#### TASK DIRECTIONS:
After locating the line that contains "electron effective mass m*: 7.46 m0" in the data below, set down exactly that line and each one after it through the line that contains "Lu₂ScCuO₆ (space group", and nothing more.

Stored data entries
First-principles data

We ran r2SCAN on Cs₂SiS₃ (space group C2/m) (-0.75% strain applied along the [010] axis) and found that its strain energy Es is 0.197 meV per atom and its uniaxial stress (tension positive) is -0.252 GPa. We ran HSE06 on Zn5STe4 (space group Imm2) (remark: doubtful: it includes the strain energy of another functional's geometry) and found that its heat of formation is -0.6 eV/atom. When Hf2V2CN3 (space group Cmmm) is calculated with LDA, the heat of formation is -1.5 eV/atom. When Ni₂CuIn (space group P4/mmm) is calculated with PBEsol, the heat of formation is -0.1 eV/atom.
Simulation summary

We ran RPBE on Si substituting for W at the coincidence interface of tetragonal WSi2(110) with Ta-terminated WC-type TaN(0001) (one antisite atom per 0.71 nm², matched at 4:9 surface cells, rotated by 0.2°, TaN strained by 3.1% and 2.3%) (remark: not checked against measurements; an idealized interface, with no sites tried inside the TaN) and found that its segregation energy from a substitutional site in bulk WSi2 (negative if bound) (most stable site) is -3.54 eV.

Simulation summary

alpha-GeTe [R3m], -0.5% biaxial strain in the (0001) plane; DFT (r2SCAN); volume per atom 27.9 Å³/atom; vs measured: unstrained GeTe (Fm-3m): volume = 27.27 Å³/atom (diffraction)
hexagonal YPdSn [P-62m, hexagonal]; SevenNet-l3i5 (machine-learned potential); formation energy from the elements -0.95 eV/atom
monoclinic Na4HCl2Br [P2/m, monoclinic]; PBEsol0; calculated lowest direct bandgap 5.547 eV
tetragonal Sn2GeSi5 [P-42m, tetragonal], +4.5% uniaxial strain parallel to [110]; DFT (PBEsol); strain energy per atom 14.94 meV atom⁻¹; tension-positive uniaxial stress 4.389 GPa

[r2SCAN+rVV10] LaAgSe2 (No. 6): energy above hull = 111 meV/atom, cohesive energy = 4.62 eV/atom, density = 6.56 g/cm³
[r²SCAN] ordered CaZr0.5Ti0.5GeO5 (No. 2): elastic constant (C45) = 13.0 GPa, elastic constant (C46) = 8.7 GPa, elastic constant (C56) = 9.4 GPa
[r²SCAN] FrRb2SiF7 (No. 127): calculated least direct gap = 6.13 eV, calculated band gap with spin-orbit coupling = 6.03 eV, calculated least direct gap with spin-orbit coupling = 6.03 eV
[r2SCAN+rVV10 shifted to the HSE06 gap] C10H11NO3S (No. 2): refractive index at 589 nm (at 38° from b) = 1.58, refractive index at 589 nm (at 43° from c) = 1.87, refractive index at 589 nm (at 25° from a) = 1.91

Simulation summary

CaAu2SiS4 in I222
functional: DFT (r2SCAN)
electron effective mass m*: 0.29 m0

monoclinic Bi4 Sb2 Se9 in C2/m, #12
functional: r²SCAN+D3(BJ)
electron effective mass m*: 0.16 m0

monoclinic Hg1 Mg1 Se4 Zn2 in Cm, #8
functional: vdW-DF-C09
electron effective mass m*: 0.08 m0

rhombohedral Al1 Ga2 In1 O6 in R-3, #148
functional: r²SCAN+D4
electron effective mass m*: 0.29 m0

trigonal Br6 K1 Mg1 Sb1 in P312, #149
functional: DFT (PBEsol)
remark: doubtful
electron effective mass m*: 1.00 m0

triclinic Al1 Ga1 In2 Se6 in P1, #1
functional: DFT (r2SCAN)
electron effective mass m*: 0.19 m0

trigonal Nb3 O15 Sr5 V1 in P3m1, #156
functional: DFT (r2SCAN)
remark: doubtful
electron effective mass m*: 4.11 m0

hexagonal Ca3 S1 Te2 in P63/mmc, #194
functional: optPBE-vdW
electron effective mass m*: 0.48 m0

monoclinic Nb1 Rb3 S1 Se1 Te2 in Cm, #8
functional: optB88-vdW
electron effective mass m*: 1.03 m0

triclinic Br1 Cl3 I4 Zr4 in P1, #1
functional: HSE06+D3(BJ)
remark: doubtful
electron effective mass m*: 0.66 m0

monoclinic Al2 In1 N4 Y1 in C2/m, #12
functional: DFT (LDA)
electron effective mass m*: 0.49 m0

trigonal Br1 Sb1 Te1 in P3m1, #156, two-dimensional (2D) nanosheet, 2 ML
functional: r²SCAN+D3(BJ)
electron effective mass m*: 0.20 m0

cubic Ga1 Ir1 Ti1 Zn1 in F-43m, #216
functional: MS-PBEl
electron effective mass m*: 1.65 m0

monoclinic Al2 S2 Se1 in C2/m, #12
functional: r²SCAN+D4
electron effective mass m*: 0.64 m0

rhombohedral Al1 Ga3 Mn3 O12 Y1 in R-3, #148
functional: r²SCAN+rVV10
remark: not the ground state; doubtful
electron effective mass m*: 7.46 m0

triclinic Ge5 Si6 Sn1 in P1, #1
functional: DFT (LDA)
remark: doubtful: the gap is so narrow that the bands may be inverted
electron effective mass m*: 0.10 m0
Lu₂ScCuO₆ (space group P1̄, #2) / HSE06 / atomic volume 11.9 Å3/atom
Ge9C (space group R3m), Si substituting for Ge (site 8 of 9), 1 in 36 / PET-MAD-S 1.6 (machine-learned potential) / substitutional energy -0.40 eV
Zr_Sc (site 2 of 2) in tetragonal YSc2InN4 (space group I-4m2, No. 119) (sublattice concentration 1/8) was studied in DFT-PBE, where its energy of substitution equals 0.29 eV.
Within PET-OMat-S (machine-learned potential), Ga_Si in trigonal SiGe (space group P-3m1, No. 164) (sublattice concentration 1/18) is found to have an energy of substitution of 0.13 eV.
A vanadium substitutional on tin (site 2 of 3) in orthorhombic HfSn3O8 (space group Pmmm, No. 47) (sublattice concentration 1/6) was studied in DFT-r2SCAN (remark: doubtful), where its energy of substitution equals -1.78 eV.
Pb_In in 2H delafossite AgInO2 (sublattice concentration 1/8) was studied in DFT-PBE, where its energy of substitution equals 1.81 eV.
Within LAK, Pb_Al in hexagonal AlB2 (space group P6/mmm, No. 191) (sublattice concentration 1/18) (remark: doubtful: it includes the strain energy of another functional's geometry) is found to have an energy of substitution of 6.08 eV.
Within DFT-r2SCAN, C_N (site 2 of 3) in monoclinic HfZrTiN3 (space group C2, No. 5) (sublattice concentration 1/15) is found to have an energy of substitution of 1.37 eV.
Within optB88-vdW, Ge_Si (site 3 of 4) in trigonal SnSi4C5 (space group P3m1, No. 156) (sublattice concentration 1/12) (remark: doubtful: it includes the strain energy of another functional's geometry) is found to have an energy of substitution of 1.29 eV.
Within DFT (LDA), S_N (next to 2 Al and 2 Ga) in monoclinic GaAl2N3 (space group P2, No. 3) (sublattice concentration 1/12) (remark: doubtful: it includes the strain energy of another functional's geometry) is found to have an energy of substitution of 3.06 eV.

#### ANSWER SECTION:
electron effective mass m*: 7.46 m0

triclinic Ge5 Si6 Sn1 in P1, #1
functional: DFT (LDA)
remark: doubtful: the gap is so narrow that the bands may be inverted
electron effective mass m*: 0.10 m0
Lu₂ScCuO₆ (space group P1̄, #2) / HSE06 / atomic volume 11.9 Å3/atom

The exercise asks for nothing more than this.